Modern cryptography has evolved with the convenient use of cryptographic hash function (**CHF**), which is an algorithm that **maps data of arbitrary size** (the “message”) **to a bit array of a fixed size** (a “hash”).

The hash function is **practically infeasible to invert** as it is a one-way function. The only ways to intercept the message would be via brute-force search, which iterates through possible inputs until it produces a match, or making use of a rainbow table of matched hashes.

### Properties of Hash Functions

The ideal cryptographic hash function has the following properties:

**Deterministic**: the same message always results in the same hash.**Quick**: designed to swiftly compute the hash value for any given message.**Irreversibility**: it is infeasible to generate a message that yields a given hash value, aka to reverse the process that generated the given hash value.**Unique Inheritance**: it is infeasible to find two different messages with the same hash value.**Sensitivity to Change**: a small change to a message should change the hash value so extensively that the new hash value appears uncorrelated with the old hash value ( avalanche effect ).

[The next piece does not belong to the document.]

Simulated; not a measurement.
{"formula": "Ba6Mg7H26", "space_group": "Immm", "property": "dielectric response", "method": {"name": "r²SCAN perturbation theory, at 0 K", "program": "dft", "known_error": "In our tests against measurements, in r²SCAN, electronic permittivities of main-group and closed-shell compounds were typically 4% too high (65 crystals), and static ones under 20 were 4% off (85, mostly measured at room temperature)."}, "notes": ["The indices and the reflectance, at normal incidence, hold well below the gap and above the vibrations, and the polarisability is by Clausius and Mossotti's relation. A single permittivity is a mean over directions, and the single index and the reflectance follow from the mean electronic permittivity. The principal indices are listed lowest first, and the birefringence is their spread.", "Tensors have x along a and y in the plane of a and b, and a Born tensor is that of the atom at its site's listed position, with a row for each direction of the field. An element's sites are numbered in the structure's order.", "The listed frequencies are harmonic, at Γ and transverse, with each degenerate set given once. Stability away from Γ wasn't calculated.", "The remaining notes are on the crystal's structure and ground state.", "The gap in r²SCAN is typically 20 to 30% too narrow, by our tests."], "structure": {"cell": {"a": 5.779, "b": 11.901, "c": 14.907}, "sites": [["Ba", "4i", 0, 0, 0.144], ["Ba", "8l", 0, 0.2407, 0.3525], ["Mg", "2b", 0, 0.5, 0.5], ["Mg", "4f", 0.2546, 0.5, 0], ["Mg", "4g", 0, 0.2415, 0], ["Mg", "4j", 0.5, 0, 0.2813], ["H", "4i", 0, 0, 0.4108], ["H", "4j", 0.5, 0, 0.129], ["H", "4j", 0.5, 0, 0.4132], ["H", "8l", 0, 0.2244, 0.127], ["H", "8n", 0.2497, 0.1147, 0], ["H", "8n", 0.2645, 0.3378, 0], ["H", "16o", 0.2311, 0.3878, 0.2455]], "relaxed_in": "r²SCAN", "starting_structure": "a calculated one from the Materials Project"}, "values": {"static_permittivity": 13.8, "electronic_permittivity": 4.11, "ionic_permittivity": 9.72, "refractive_index": 2.03, "principal_refractive_indices": [2.016, 2.025, 2.039], "birefringence": 0.023, "reflectance_below_the_gap": 0.115, "electronic_polarisability_Å3_per_formula_unit": 62.3, "static_permittivity_tensor": [[14.7, 0, 0], [0, 14.0, 0], [0, 0, 12.8]], "electronic_permittivity_tensor": [[4.16, 0, 0], [0, 4.1, 0], [0, 0, 4.07]], "born_charges_e": [{"site": "Ba1", "mean": 2.17, "tensor": [[2.34, 0, 0], [0, 2.11, 0], [0, 0, 2.07]]}, {"site": "Ba2", "mean": 2.44, "tensor": [[2.43, 0, 0], [0, 2.44, 0.03], [0, 0, 2.46]]}, {"site": "Mg1", "mean": 1.71, "tensor": [[1.89, 0, 0], [0, 1.56, 0], [0, 0, 1.67]]}, {"site": "Mg2", "mean": 1.79, "tensor": [[1.89, 0, 0], [0, 1.92, 0], [0, 0, 1.56]]}, {"site": "Mg3", "mean": 1.76, "tensor": [[1.82, 0, 0], [0, 1.82, 0], [0, 0, 1.64]]}, {"site": "Mg4", "mean": 1.9, "tensor": [[1.83, 0, 0], [0, 1.8, 0], [0, 0, 2.06]]}, {"site": "H1", "mean": -1.0, "tensor": [[-0.96, 0, 0], [0, -1.07, 0], [0, 0, -0.95]]}, {"site": "H2", "mean": -1.06, "tensor": [[-1.12, 0, 0], [0, -0.95, 0], [0, 0, -1.1]]}, {"site": "H3", "mean": -0.98, "tensor": [[-0.98, 0, 0], [0, -0.77, 0], [0, 0, -1.21]]}, {"site": "H4", "mean": -1.04, "tensor": [[-1.15, 0, 0], [0, -0.97, 0], [0, 0, -1.01]]}, {"site": "H5", "mean": -1.07, "tensor": [[-1.13, 0.07, 0], [0.07, -1.07, 0], [0, 0, -1.01]]}, {"site": "H6", "mean": -0.99, "tensor": [[-0.95, -0.04, 0], [-0.05, -1.12, 0], [0, 0, -0.9]]}, {"site": "H7", "mean": -1.03, "tensor": [[-1.05, 0.04, 0.01], [0.03, -1.05, -0.08], [0.06, -0.09, -1.0]]}], "infrared_active_frequencies_cm-1": [73, 76, 84, 90, 97, 127, 145, 157, 188, 189, 207, 214, 237, 238, 252, 260, 264, 519, 522, 566, 587, 600, 615, 650, 666, 690, 737, 762, 784, 787, 811, 854, 876, 912, 953, 966, 972, 974, 1050, 1087, 1108, 1120, 1143, 1152, 1171, 1172, 1195, 1308, 1335, 1366], "permittivity_that_each_adds": [0.03, 0.02, 0.19, 0.21, 0.65, 0.24, 0.22, 0.02, 0.78, 0.63, 0.09, 0.12, 0.04, 0.03, 0.02, 0.02, 0.08, 1.53, 0.06, 1.15, 0.82, 0.26, 0.54, 0.05, 0.13, 0.9, 0.02, 0.24, 0.09, 0.11, 0.08, 0.0, 0.0, 0.01, 0.03, 0.0, 0.01, 0.05, 0.02, 0.02, 0.03, 0.01, 0.01, 0.06, 0.02, 0.05, 0.03, 0.0, 0.01, 0.01], "other_optical_frequencies_cm-1": [37, 68, 70, 70, 80, 85, 88, 96, 107, 109, 182, 189, 189, 206, 224, 224, 239, 251, 388, 394, 414, 437, 464, 505, 577, 596, 626, 642, 659, 663, 698, 713, 714, 721, 748, 762, 764, 773, 773, 808, 813, 824, 826, 827, 852, 932, 948, 954, 985, 995, 1005, 1024, 1053, 1094, 1100, 1120, 1160, 1169, 1192, 1244, 1296, 1325, 1355, 1406], "highest_polar_longitudinal_frequency_cm-1": 1380}, "ground_state": {"method": "r²SCAN", "program": "dft", "energy_above_hull_meV_per_atom": 0, "magnetic_order": "none"}, "notes_on_the_results": {"notes": ["Of the 9.72 that the ions add to the mean permittivity, 1.53 comes from the vibration at 519 cm⁻¹ (kinetic energy 90% H and 10% Mg), 1.15 from that at 566 cm⁻¹ (92% H) and 0.90 from that at 690 cm⁻¹ (96% H). The lowest vibration that adds 0.1 or more is at 84 cm⁻¹ (95% Ba), and adds 0.19. The polar vibrations' mean frequency, weighted by what each adds and taken over inverse squares, is 214 cm⁻¹.", "The lowest optical vibration's kinetic energy is 84% Ba and 12% Mg, and the highest one's 100% H.", "The structure's symmetry forbids piezoelectricity."]}, "run_times": {"this_property": ["r²SCAN DFPT Γ-point phonons, permittivity and Born charges with their ground state (39 atoms, 24 k-points, further k-points of its own for the field's response): 98 s on 16 vCPUs (Intel Xeon)."]}}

The** SHA-1 hash function** exhibits good avalanche effect (*shown above*).

*When a single bit is changed the hash sum becomes completely different*.

Cryptographic hash functions have many **information-security applications**, notably in digital signatures, message authentication codes (MACs), and other forms of authentication.

They may also be used as **ordinary hash functions**, to index data in hash tables, for fingerprinting, to detect duplicate data or uniquely identify files, and as checksums to detect accidental data corruption.

**NOTE**: In information-security contexts, cryptographic hash values are occasionally referred to as (digital) fingerprints, checksums, or just hash values, even though all these terms stand for more general functions with rather different properties and purposes.